**Document excerpt**.

Still I suspect it is about spying in wartime, Bambu printers are at the core of the Ukrainian war effort, the main reason even Ukraine is winning since januari 2026.

First China prevented Ukraine from using any of the drones that they sold in millions to Russia while exercising the built in kill switches in Chinese drones used in by Ukrainians.

Suddenly Bambu, another Chinese company started listening in on the 3D printing on a massive scale in secret factories all over Ukraine that make the drones to replace the Chinese drones. Very suspicious.

Whatever is the reason Bambu locks down software or firmware on their 3D printers, now is the time for programmers to change the situation. We need to put up money like Louis Rossmann did [1], not to fight legal battles but for a assembly language programmer to reverse engineer the Bambu firmware and make a free and open source version.

This firmware replacement will cost a couple of months to write so we all should send that programmer a little money so he/she can release it for free.

A free Bambu firmware will allow the Ukranians to continue producing another few million drones and save over a hundred thousands lives by ending the war.

Now is the chance for us outsiders to help Ukraine, by freeing Bambu firmware.

**Using the information**.
1 - Using the text on Bambu firmware, give short answers to these:
(a) Since what month and year does it say Ukraine is winning?
(b) What kind of programmer does it want to reverse engineer the firmware?
(c) How long does it say the replacement will take to write?
2 - In one or two sentences, explain why the text on Bambu firmware says everyone should send the programmer a little money.

**Data extract**.
Relaxed structures: Ni2InSn2

The outermost plane of Sn on both faces of a (100) film of Ni2InSn2 was replaced by Si, Sb or Bi. The film has 20 atoms in its cell. They relaxed, at the in-plane lattice that an earlier step gave it.

A (100) film of Ni2InSn2, about 9 Å thick ({100} on the underlying tetragonal axes), relaxed in PBEsol:
20
Lattice="4.4363 0 0 0 9.1563 0 0 0 19.575" pbc="T T F"
In 0 1.58 6.304
Sn 0 7.703 6.341
Sn 0 4.596 6.46
Ni 2.218 0.188 6.674
Ni 2.218 2.991 6.687
In 2.218 7.563 8.557
Sn 2.218 4.616 8.663
Ni 0 6.091 8.719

**Results of the exercise**.
1 -
(a) January 2026
(b) An assembly language programmer
(c) A couple of months

2 - The firmware replacement will cost a couple of months to write, so the money would let the programmer release it for free.